• [DESCRIPTION OF THE TASK]: Copy each line below holding "atom".

• [DATA SUPPLIED]:
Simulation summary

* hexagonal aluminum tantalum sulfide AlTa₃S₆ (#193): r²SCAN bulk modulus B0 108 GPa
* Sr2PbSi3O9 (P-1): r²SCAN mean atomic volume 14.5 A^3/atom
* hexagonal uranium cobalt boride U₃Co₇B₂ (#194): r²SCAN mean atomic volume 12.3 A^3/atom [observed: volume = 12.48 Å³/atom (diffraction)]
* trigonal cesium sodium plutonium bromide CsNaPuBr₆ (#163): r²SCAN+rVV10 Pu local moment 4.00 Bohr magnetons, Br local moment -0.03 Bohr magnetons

• [TASK ANSWER]:
* Sr2PbSi3O9 (P-1): r²SCAN mean atomic volume 14.5 A^3/atom
* hexagonal uranium cobalt boride U₃Co₇B₂ (#194): r²SCAN mean atomic volume 12.3 A^3/atom [observed: volume = 12.48 Å³/atom (diffraction)]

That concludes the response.